Even so, it was really difficult. I found that it was very difficult to turn off thinking about my book even for such a short time. My mind would keep returning to it. And worse, without actually being able to work on it, I found that my doubts about the story grew at an alarming rate, flourishing like weeds in a badly tended garden, since I wasn’t there every day, hoeing away to keep them down. By the time I returned to my manuscript, I have to report, my confidence about the story and the project in general was much, much lower than it had been when I left it. Funnily enough, although I was itching with impatience for the whole of those two weeks to get back to my manuscript, when I did actually come to pick it up again, I was almost too terrified to look at it. The lesson I take from this is that it is better to get on with a difficult job (such as your first novel) and not think about it too much. Or, as the worldly philosopher Balthasar Gracian puts it:

“Attempt easy tasks as if they were difficult, and difficult as if they were easy; in the one case that confidence may not fall asleep, in the other that it may not be dismayed.”

I think that one could accurately describe my mindset at the start of the rereading process as “dismayed”.

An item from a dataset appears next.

| Compound | Space group | Method | Result |
|---|---|---|---|
| rutile HfO2 | - | MACE-MPA-0+D3(BJ) (machine-learned potential) | energy relative to the fluorite structure -17.21 meV/atom |
| Ta2Nb2VC5 | Imm2, orthorhombic | PET-OMat-S (machine-learned potential) | shear modulus (Hill average) 173.0 GPa; Young's modulus (Hill average) 433.1 GPa |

When monoclinic KBiP2S7 (100) (P21/c) (KS2-terminated, with S beneath) is calculated with r2SCAN+rVV10, the outer atoms move out from slab middle (S) is 0.04 Å and the outer atoms move out from slab middle (K) is -0.55 Å. When a Rh vacancy in tetragonal Sr2RhTaO6 (I4/m) (at the chemical potential limit most favorable to the defect) is calculated with r2SCAN with HSE06 band edges (remark: further charges may be stable), the formation energy with Fermi level at valence band top (charge -2) is 4.74 eV and the formation energy with Fermi level at valence band top (charge -3) is 5.29 eV.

Here is what I have done so far:

Firstly, I have read my manuscript through, start to finish, only pausing to make very general observations. It is clear to me that, structurally, there are massive problems with the story. I will need to fix these first.

For this purpose, I have purchased a set of record cards, on which I have written each scene of the novel. That way, I am able to lay the whole book out in front of me so that I can see the plot at a glance, as it were. The advantage of this system is that I can easily remove or add scenes (by removing or adding record cards as necessary). I can also move existing scenes around, if I think that they fit in better in another part of the book.

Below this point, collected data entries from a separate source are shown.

DFT (r2SCAN) gives Cu64B (space group Fm-3m, no. 225) (ISPIN = 1) a ΔH_f of 0.03 eV per atom.

DFT (r2SCAN) predicts that MgRh6Si3Sb (space group P-6m2, no. 187) has a net magnetic moment μ of 0.00 Bohr magnetons per atom.

In the lab, LaRuSi3 (I4mm) shows a band gap of 0 eV (a metal, no gap). DFT (r2SCAN) predicts that LaRuSi3 (space group I4mm, no. 107) has a calculated energy gap of 0.00 eV.

r²SCAN+rVV10 gives interstitial B in Ca3Pd4Bi8 (space group Pbam) a B binding energy (one added atom) of -1.88 eV, a change in cell volume induced by one extra boron atom of 16.6 Å³ and a B-induced change in net cell magnetic moment (one atom added) of 0.00 Bohr magnetons.

DFT (r2SCAN) gives Gd2HfN3 (space group C2/m, no. 12) a net magnetic moment μ of 0.00 Bohr magnetons per atom.

hybrid DFT (HSE06) gives PbSb2Te4 (space group R-3m, no. 166) a ΔH_f of -0.21 eV per atom.

r²SCAN+rVV10 predicts that Ba4Cu(010) (space group Cmce, no. 64) has an E_surf of 0.36 J m-2.

DFT (r2SCAN) gives the (113) surface of Pd5GaAs (space group P4/mmm) an electron work function of 4.85 eV.

DFT (r2SCAN) gives Hf2NbB6 (space group P6/mmm, no. 191) a shear modulus of 232 GPa and a Young's modulus of elasticity of 541 GPa.

hybrid DFT (HSE06) gives clinopyroxene CaMgGe2O6 a HSE06 conduction-band complexity factor of 1, a smallest principal electron effective mass (HSE06) of 0.39 m₀, a HSE06 conduction-band effective mass in the heavy-mass direction of 0.43 m₀, a minimum same-k energy spacing from the lowest conduction band to the next near the conduction band minimum in HSE06 of 2.06 eV, an assured HSE06 conduction-band complexity factor of 1 and an assured electron density-of-states effective mass (HSE06) of 0.40 m₀.

Experimentally, CaWO4 (I41/a) has an electronic permittivity of 3.75 (scheelite, along c). DFT (r2SCAN) gives scheelite-type CaWO4 an ε_∞ (r2SCAN) of 3.60.

DFT (r2SCAN) predicts that CaZn10Al2 (space group Fmmm, no. 69) has a ρ_calc of 6.07 g/cc, a formation energy ΔE_cp relative to the most competing phases of 50 meV/atom, a crystal binding energy relative to isolated atoms of 1.98 eV per atom and a density of states at the Fermi level of 0.22 per eV per atom.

The other observation I have to make at this stage, is that a lot of what I have already written is going to be wasted, because I will have to throw it out, as it is not good enough. That either means that my standards are too high, or that there is something wrong with my process. The thing is, when I started writing this book, I only wanted it to be good enough, not spectacular. But now that I am in the middle of it, I am loathe to just let bad structure and ideas just sit there, when I could do something about them. So, I am thinking, not for the first time, that more work at planning stage would have helped.

It certainly feels that I am making every mistake in the book (apt expression) when attempting this challenge. I am just hoping that I am at least learning from this process so that I can improve next time. For, as Gracian also says:

“Great ability develops and reveals itself increasingly with every new assignment.”

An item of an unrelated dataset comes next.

formula; symmetry; system; functional; result
ZrN; -; (10-10)-oriented film, around 8 angstroms thick, outermost zirconium swapped out for hafnium; vdW-DF-C09; electron work function 3.18 eV
In2PAs; R3m; (11-20) surface, 10.7 Å film; HSE06 hybrid DFT; computed min. direct gap 1.420 eV
NbWS2Te2; No. 187; In_W center, sublattice concentration 1/4; optB88-vdW; density of states within about 0.4 eV of the Fermi energy 0.700 states/eV per atom
Ba2SrPbO; No. 123; -; GGA-PBEsol; computed bandgap 0.00 eV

One thought on “Revising the First Draft

  1. I found that there are always stages but at the time you don’t really know it. The mistakes are important as they propel you to make the story better, I believe. I have lost count of how many drafts I have completed and have left mine for a month at a time. But when I look back at what I had a year ago, it’s very, very different. I would suggest you get someone to read it too for their honest perspective . . . but choose your reader wisely.